At the other end, Mohammad Amir provided an equally valuable contribution, taking singles to rotate the strike as he reached an unbeaten 28. Their 75-run partnership was an eighth-wicket record for the Champions Trophy.
“It is an unbelievable feeling. I just said to Amir play your normal game,” said Sarfraz who kissed the ground after hitting the winning runs.
Even the captain suffered the occasional rush of blood, however, and was twice dropped on 38 and 40 by Thisara Perera and substitute fielder Seekkuge Prasanna off a disconsolate Lasith Malinga.
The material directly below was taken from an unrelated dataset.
2, "outer_planes_before_relaxing": "GaO, O₂ at 2.0 Å", "on_the_relaxed_bare_face": "each element's outermost atom lies at a depth of 0.0 Å for O, 0.7 Å for Ga and 3.5 Å for In", "hse06_gap_eV": 3.3, "r2scan_rvv10_gap_without_spin_orbit_coupling_eV": 2.19, "spin_orbit_coupling_included": true, "bare_ionisation_energy_eV": 8.01, "bare_electron_affinity_eV": 4.71}, "film": {"formula": "Ag2MoO4", "space_group": "Fd-3m", "lattice_lengths_A": [9.24, 9.24, 9.24], "face": "(111)", "cells_in_the_ending": 2, "outer_planes_before_relaxing": "Ag₃, O₈ at 1.4 Å, Mo₂ at 2.0 Å, Ag₂ at 2.7 Å", "on_the_relaxed_bare_face": "each element's outermost atom lies at a depth of 0.0 Å for O, 0.6 Å for Ag and 1.1 Å for Mo", "note": "The lattice lengths are the unstrained crystal's, and the bare levels the strained film's.", "hse06_gap_eV": 3.5, "r2scan_rvv10_gap_without_spin_orbit_coupling_eV": 2.34, "spin_orbit_coupling_included": true, "bare_ionisation_energy_eV": 6.94, "bare_electron_affinity_eV": 3.45}, "fit": "2 cells of Ag₂MoO₄(111) on 8 of InGaO₃(0001), with [1-10] along [11-20], in 76.4 Å² and 232 atoms; the film is strained by +1.7% and +1.7% in the plane and −2.2% along its normal", "values": {"valence_offset_eV": 1.76, "conduction_offset_eV": 1.96, "work_of_separation_J_per_m2": 1.3, "shortest_distance_across_A": 1.88, "interface_dipole_eV": 0.7, "alignment": "staggered (type II), with the lower conduction edge in InGaO₃ and the higher valence edge in Ag₂MoO₄"}, "standard_errors": {}, "definitions": {"valence_offset_eV": "The film's valence edge less the substrate's.", "conduction_offset_eV": "The film's conduction edge less the substrate's.", "work_of_separation_J_per_m2": "The energy to part the interface into two relaxed slabs, with the film still strained.", "shortest_distance_across_A": "The shortest distance between an atom of the substrate and one of the film.", "interface_dipole_eV": "How far joining raises the film's levels against the substrate's, from where a common vacuum level puts them."}, "search": ["the learned potential PET-MAD, with D3's dispersion, relaxed 64 placings of 2 pairs of endings, and has a work of separation of 1.29 J/m² for this one", "InGaO₃(0001) is made neutral by a partly filled outer plane, and ends, before relaxing and in 2 cells of its face, in GaO, O₂ at 2.0 Å", "Ag₂MoO₄(111) is made neutral by a partly filled outer plane, and ends, before relaxing and in 2 cells of its face, in Ag₃, O₈ at 1.4 Å, Mo₂ at 2.0 Å, Ag₂ at 2.7 Å"], "other_endings": ["in the same DFT with Ag₂MoO₄ ending in O₂, Ag at 1.1 Å, Mo₂ at 1.8 Å, O₆ at 2.4 Å, which ranks 0.24 J/m² behind: valence offset +1.08 eV, conduction offset +1.28 eV, dipole +0.47 eV and work of separation 1.12 J/m², with a bare ionisation energy of 7.39 eV for Ag₂MoO₄ and O–Ga nearest across (its joined cell's furthest atom, of Ag, moved 2.27 Å; less sure, for a rearranged joined cell and a rearranged bare slab)"], "bonding": "shortest distance across 1.88 Å (O–Ga, the film's atom first); contacts within 1.17 times their covalent radii and 0.7 Å of both atoms' shortest: O–Ga 5.2 per nm² at 1.88–1.91 Å, Ag–O 6.5 per nm² at 2.17–2.33 Å, Mo–O 1.3 per nm² at 2.29 Å", "structure": {"cell_A": [[-6.643, 0.0, 0.0], [0.0, -11.506, 0.0], [0.0, 0.0, 53.76]], "symbols": "Ga O O O In In O O Ga O Ga O O O In In O O Ga O Ga O O O In In O O O Ga Ga O O O In In O O Ga O Ga O O O In In O O Ga O Ga O O O In In O O O Ga Ga O O O In In O O Ga O Ga O O O In In O O Ga O Ga O O O In In O O O Ga Ga O O O In In O O Ga O Ga O O O In In O O Ga O Ga O O O In In O O O Ga Ag Ag Ag O O O O O O O O Mo Mo Ag Ag Mo Mo O O O O O O O O Ag Ag Ag Ag Ag Ag O O O O O O O O Mo Mo Ag Ag Mo Mo O O O O O O O O Ag Ag Ag Ag Ag Ag O O O O O O O O Mo Mo Ag Ag Mo Mo O O O O O O O O Ag Ag Ag Ag Ag Ag O O O O O O O O Mo Mo Ag Ag Mo Mo O O O O O O O O Ag Ag Ag", "substrate_atoms": 120, "positions_from_the_learned_potential_A": [[-4.61, -10.34, 7.45], [-5.38, -8.86, 6.75], [-3.36, -7.69, 9.31], [-4.94, -10.52, 9.23], [-1.7, -8.65, 10.27], [-4.95, -8.61, 10.42], [-4.99, -6.72, 11.43], [-6.63, -9.58, 11.36], [-4.98, -6.71, 13.35], [-1.66, -8.63, 13.35], [-6.64, -9.59, 13.35], [-4.98, -8.63, 13.35], [-4.98, -6.71, 15.3], [-6.64, -9.59, 15.3], [-1.66, -8.63, 16.36], [-4.98, -8.63, 16.36], [-3.32, -7.67, 17.41], [-4.98, -10.55, 17.41], [-3.32, -7.67, 19.36], [-1.66, -8.63, 19.36], [-4.98, -10.55, 19.36], [-4.98, -8.63, 19.36], [-3.31, -7.64, 21.32], [-5.01, -10.57, 21.34], [-1.7, -8.66, 22.36], [-4.95, -8.64, 22.39], [-4.99, -6.69, 23.41], [-0.02, -9.58, 23.5], [-1.6, -8.63, 25.9], [-0.23, -9.69, 25.35], [-6.27, -7.46, 7.45], [-0.4, -5.99, 6.75], [-5.02, -4.82, 9.31], [-6.6, -7.65, 9.23], [-3.36, -5.78, 10.27], [-6.61, -5.73, 10.42], [-0.01, -3.84, 11.43], [-1.65, -6.7, 11.36], [-0.0, -3.84, 13.35], [-3.32, -5.75, 13.35], [-1.66, -6.71, 13.35], [-6.64, -5.75, 13.35], [-0.0, -3.84, 15.3], [-1.66, -6.71, 15.3], [-3.32, -5.75, 16.36], [-6.64, -5.75, 16.36], [-4.98, -4.79, 17.41], [-6.64, -7.67, 17.41], [-4.98, -4.79, 19.36], [-3.32, -5.75, 19.36], [-6.64, -7.67, 19.36], [-6.64, -5.75, 19.36], [-4.94, -4.8, 21.31], [-0.02, -7.69, 21.36], [-3.33, -5.77, 22.36], [-6.63, -5.76, 22.31], [-6.63, -3.83, 23.31], [-1.65, -6.72, 23.53], [-2.98, -5.55, 25.91], [-1.83, -6.91, 25.36], [-2.95, -1.71, 7.45], [-3.72, -0.23, 6.75], [-1.7, -10.57, 9.31], [-3.28, -1.89, 9.23], [-0.04, -0.02, 10.27], [-3.29, -11.49, 10.42], [-3.33, -9.59, 11.43], [-4.97, -0.95, 11.36], [-3.32, -9.59, 13.35], [0.0, 0.0, 13.35], [-4.98, -0.96, 13.35], [-3.32, 0.0, 13.35], [-3.32, -9.59, 15.3], [-4.98, -0.96, 15.3], [0.0, 0.0, 16.36], [-3.32, 0.0, 16.36], [-1.66, -10.55, 17.41], [-3.32, -1.92, 17.41], [-1.66, -10.55, 19.36], [0.0, 0.0, 19.36], [-3.32, -1.92, 19.36], [-3.32, 0.0, 19.36], [-1.63, -10.54, 21.31], [-3.33, -1.91, 21.33], [-0.02, -0.0, 22.34], [-3.3, -11.46, 22.4], [-3.33, -9.57, 23.38], [-4.98, -1.0, 23.47], [-6.43, -11.41, 25.82], [-5.12, -1.06, 25.31], [-1.29, -4.58, 7.45], [-2.06, -3.11, 6.75], [-0.04, -1.94, 9.31], [-1.62, -4.77, 9.23], [-5.02, -2.9, 10.27], [-1.63, -2.86, 10.42], [-1.67, -0.96, 11.43], [-3.31, -3.83, 11.36], [-1.66, -0.96, 13.35], [-4.98, -2.88, 13.35], [-3.32, -3.84, 13.35], [-1.66, -2.88, 13.35], [-1.66, -0.96, 15.3], [-3.32, -3.84, 15.3], [-4.98, -2.88, 16.36], [-1.66, -2.88, 16.36], [-6.64, -1.92, 17.41], [-1.66, -4.79, 17.41], [-6.64, -1.92, 19.36], [-4.98, -2.88, 19.36], [-1.66, -4.79, 19.36], [-1.66, -2.88, 19.36], [-6.63, -1.9, 21.3], [-1.69, -4.81, 21.35], [-4.99, -2.88, 22.28], [-1.65, -2.85, 22.33], [-1.65, -0.97, 23.37], [-3.32, -3.81, 23.5], [-4.84, -2.78, 25.91], [-3.44, -3.84, 25.34], [-6.3, -3.75, 45.93], [-2.44, -6.92, 46.37], [-3.13, -9.75, 46.42], [-2.86, -2.14, 45.22], [-1.76, -11.02, 45.51], [-6.63, -1.8, 45.29], [-0.43, -7.93, 46.03], [-5.57,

The same bowler had also seen opener Azhar Ali spilled by Asela Gunaratne in his first over.
For a while it hardly seemed to matter as excellent bowling from Malinga (1-52) and Nuwan Pradeep (3-60) ensured a regular procession of batsmen from the wicket.
Earlier, Sri Lanka had suffered a collapse of their own as superb left-arm pace bowling from Amir and Junaid Khan reduced Sri Lanka from 161-3 to 167-7 in four devastating overs.
Charging in with great pace and guile, Amir removed danger man Angelo Mathews for 39 and opener Niroshan Dickwella, whose 73 had provided the base to Sri Lanka’s innings.
Junaid (3-40) added to the mid-order carnage as Sri Lanka, who had begun breezily to reach 82-1 from 14 overs, could do little more than see out their overs to post a disappointing 236 all out, with Hasan Ali also weighing in with 3-43.
Sri Lanka’s total always looked below par, particularly after Pakistan pinch-hitter Fakhar Zaman smashed a quickfire 50 in 11 overs. But his departure without adding another run set the nerves jangling and by the end Pakistan were limping home.
Pakistan’s semi-final will be their first meeting with England in a 50-over tournament since 2003 and their first knockout clash since they won the 1992 World Cup final.